Friday, 2 March 2007

Art and celery

It's not exactly worthy of the new Saatchi Showdown site, but here is a watercolour of writer and poet Helon Habila I did at art class today. It doesn't look much like him and unfortunately he wasn't there in person (had he been I wouldn't have been painting but asking him all about his writing, his views on Nigerian narratives, whether he likes comparisons with Ben Okri, and whether he is single) but it doesn't matter. I will be working on my drawing technique to lessen the squints and half grimaces that seem to characterise my work at present, but I'm just a beginner after all. Not as enigmatic as the Mona Lisa, but who cares about her anyway?
Looking at the Saatchi site, it's a bit OTT and over-hyped, and the premise is kind of X Factor for the art world, but nevertheless it does provide a platform for new artists. It went live on Monday and has had 35 million hits so far this week. Bit more than your average blog site. Basically you get to rate your fave work using pretty little stars, on a scale of 1 to 10. Voting starts in a couple of days.

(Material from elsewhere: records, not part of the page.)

Estimated by a model fitted to DFT

Crystal; Functional; Remark; Result
Nb₅Se₄(100) on top of TiW(100) [bcc (100)]; ML-predicted r2SCAN+rVV10; -; work of separation per unit area 2.2 J/m^2
C2/m TiO(20-1) on I-42d CuAlS2(110); ML-predicted r2SCAN+rVV10; this method failed a lab check: work of separation; work of separation per unit area 1.3 J/m^2
RuB₂(001) on top of trigonal SiO₂(101̄0); ML-predicted r2SCAN+rVV10; this method failed a lab check: work of separation; work of separation per unit area 2.3 J/m^2
Y(0001)/SiO₂(111) (α-cristobalite structure); ML-predicted r2SCAN+rVV10; this method failed a lab check: a work of adhesion's change between two substrates; interface separation energy 2.1 J/m^2
Ti₃Ge(110) on top of BaSnF₆(101̄0); ML-predicted r2SCAN+rVV10; this method failed a lab check: work of separation; work of separation per unit area 1.9 J/m^2
CrB(021) on top of MoP₂(021); ML-predicted r2SCAN+rVV10; -; work of separation per unit area 4 J/m^2
CaO₂(001) on top of AlN(112̄0); ML-predicted r2SCAN+rVV10; -; work of separation per unit area 0.9 J/m^2
Fm-3m Rb2Te(111) on R-3m B6P(0001); ML-predicted r2SCAN+rVV10; -; work of separation per unit area 0.7 J/m^2
TaO₂(101) on top of As(0001); ML-predicted r2SCAN+rVV10; -; work of separation per unit area 0.7 J/m^2
Pt₂Ge(112̄1) on top of ferroelectric orthorhombic HfO₂(210); ML-predicted r2SCAN+rVV10; this method failed a lab check: work of separation; work of separation per unit area 1.3 J/m^2
Pb(111)/WO₂(111) (tugarinovite structure); ML-predicted r2SCAN+rVV10; this method has passed no lab check, and failed one on pairs that react; interface separation energy 0.8 J/m^2
SmRh(110) on top of cubic CuI(110); ML-predicted r2SCAN+rVV10; this method failed a lab check: work of separation; work of separation per unit area 1.4 J/m^2
P63mc KSnAs(10-10) on P4/nmm BiOI(001); ML-predicted r2SCAN+rVV10; -; work of separation per unit area 0.4 J/m^2
P-4m2 AlInP2(112) [zincblende (110)] on I41/amd TiO2(112); ML-predicted r2SCAN+rVV10; -; work of separation per unit area 0.5 J/m^2
ilmenite-type CaSnO₃(101̄4) on top of AlGaAs₂(112) [zincblende (110)]; ML-predicted r2SCAN+rVV10; -; work of separation per unit area 1.6 J/m^2
AlB2-type YSi₂(101̄1) on top of YScO₃(100); ML-predicted r2SCAN+rVV10; this method failed a lab check: work of separation; work of separation per unit area 1.4 J/m^2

My own artistic effort gave me a warm feeling of satisfaction not felt much of late. Plus it was a lovely sunny day and had I not used all my energy for the class I would have tried taking some photos. But everything in moderation. It's been one of those good days, where even a couple of sticks of celery delicately dipped in Bovril brought immense pleasure (try it, you'll either love it or hate it. I was out of Marmite, with apologies to Lady Bracknell's editor and temporary ghost of Marmite Boy).
Celery v a packet of crisps? Celery any day. Crisper than crisps, fresh from the fridge and with limitless scope for added flavour enhancement (Bovril, Marmite, peanut butter, coleslaw, humous, a sprinkling of salt to name but a few). Is it just me or is celery the business?
Then I cooked a rather nice bit of haddock with a baked breadcrumb topping, which had a mixed reception, but I COOKED something, from scratch. And I painted someone I admire. A happy day.